Command Palette
Search for a command to run

Services

Deploy, scale, and manage production inference and application services

POST
/{namespace}/services

Services are auto-scaling HTTP endpoints with load balancing, health checks, custom domains, and scale-to-zero. Read operations use /{'{namespace}'}/services, write operations go through /auth/v1/seed/.

List services

GET `/{namespace}/services`

Retrieve all services in a namespace.

Path parameters


namespace
type: string
required
The namespace (user or organization) to list services for.

Query parameters


status
type: string
Filter by status. One of `deploying`, `running`, `degraded`, `stopped`, `failed`.
page
type: integer
Page number for pagination.
default: 1
per_page
type: integer
Number of results per page. Maximum `100`.
default: 20

Request

curl "https://outpost.run/acme/services" -H "Authorization: Bearer <access_token>"

> _YOUR ASSIGNMENT_
In the services API page, what is the largest number of results per page that the list endpoint allows?

> _DATASET CONTENT_
CdBeSe₂ [P2₁, no. 4], Br-for-Se substitution by ML-r²SCAN with HSE06 band edges (remark: further charges may be stable) => ε(+/0) − Ev 2.63 eV
SrLaAlSiO6 [F-43m], Au on Sr's site by ML-HSE06 (remark: further charges may be stable) => ε(+/0) − Ev 1.35 eV
Cu₂HgSiTe₄ [I4̄2m, no. 121], P-for-Si substitution by ML-HSE06 (remark: further charges may be stable) => ε(+/0) − Ev 0.62 eV
Au3BiO6 [P-1], Sn on Bi's site by ML-DD-RSH-CAM (remark: further charges may be stable) => ε(+/0) − Ev 1.58 eV
Sr5Ga6O14 [P21/c], La on Sr's site by ML-r²SCAN with HSE06 band edges (remark: further charges may be stable) => ε(+/0) − Ev 4.74 eV
AgNdO2 [R-3m], Nd on Ag's site by ML-HSE06 (remark: further charges may be stable; 4f levels left out) => ε(+/0) − Ev 2.79 eV
BaSrSeS [Pm], La on Sr's site by ML-r²SCAN+rVV10 with HSE06 band edges (remark: further charges may be stable) => ε(+/0) − Ev 2.96 eV
SrLaAlTiO₆ [F4̄3m, no. 216], O self-interstitial by ML-HSE06 (remark: further charges may be stable) => ε(+/0) − Ev 0.67 eV
NaCuSnTeSe [Pnma, no. 62], Ni-for-Cu substitution by ML-r²SCAN+rVV10 with HSE06 band edges (remark: further charges may be stable) => ε(+/0) − Ev 0.33 eV
CaLu2O(BO3)2 [R-3c], O vacancy by ML-HSE06 (remark: further charges may be stable) => ε(+/0) − Ev 3.56 eV
CdCa₂O₃ [P3̄m1, no. 164], O self-interstitial by ML-r²SCAN with HSE06 band edges (remark: further charges may be stable) => ε(+/0) − Ev 0.78 eV
BN [P6₃/mmc, no. 194], C-for-B substitution by ML-PBE0 (remark: further charges may be stable) => ε(+/0) − Ev 4.01 eV
Ti₂OS₃ [C2/m, no. 12], S vacancy defect by ML-DD-RSH-CAM (remark: further charges may be stable) => ε(+/0) − Ev 1.08 eV
Ba₃InSe₄Br [I4/mcm, no. 140], vanadium-for-In substitution by ML-r²SCAN+rVV10 with HSE06 band edges (remark: further charges may be stable) => ε(+/0) − Ev 1.29 eV
Cu₅As₄O₁₅ [P3̄m1, no. 164], As vacancy defect by ML-r²SCAN with HSE06 band edges (remark: further charges may be stable) => ε(+/0) − Ev 1.16 eV
BaTaSbO6 [P-31c], W on Ta's site by ML-HSE06 (remark: further charges may be stable) => ε(+/0) − Ev 3.43 eV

Estimates, from a fitted model

ML-estimated elastic constant c44 [GPa]:
ErIn₃Pt₂ intermetallic | 47.9
TaHgMo₂ intermetallic | 88
LuZn2 | 45.6
ScSi₂Ru₂ | 86
thallium copper iodide (Tl₀.₁Cu₀.₉I) | 14.8
SeNi2P | 47.0
Y₀.₄₅V₀.₅₅ intermetallic | 24.0
AlCu₂Be intermetallic (space group Fm3̄m) | 111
ML-r2SCAN+rVV10 with HSE06 band edges gives Fm-3m NaBr(100) on P2/c InNbO4(110) a valence offset (film less substrate) of 0.84 eV.

ML-DFT (r2SCAN) gives Sb41Ga5S54 glass (remark: a learned potential made the glass) a static dielectric constant of 20.7.

ML-DFT (r2SCAN) gives Ti5Si2Sb (Cmcm) a predicted band gap of 0.00 eV.

ML-r2SCAN+D3 gives Sb32Si11Te57 glass (remark: a learned potential made the glass) a formation energy of 0.02 eV/atom.

ML-r2SCAN+rVV10 predicts that C8H12Li2O6 (P2_1, monoclinic) has an electron effective mass of 6.0 m_e.

ML-r2SCAN+rVV10 predicts that a stack of two AgMnP2Se6 monolayers (remark: this method failed a lab check) has a work of separation of 0.274 J/m².

ML-r2SCAN+rVV10 gives Li5InO4 (C2/m) a hole mass of 2.23 m_e.

ML-hybrid DFT (HSE06) predicts that a native zinc interstitial (Zn_i) in strontium zinc oxide (Cmcm, orthorhombic) (remark: further charges may be stable) has a transition level above valence band (+1/0) of 3.37 eV.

melt-quenched amorphous S81Si19 / ML-r2SCAN with HSE06's shift (remark: a learned potential made the glass; this method failed a lab check) / predicted Tauc gap: 2.74 eV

> _SOLUTION TO THIS TASK_
100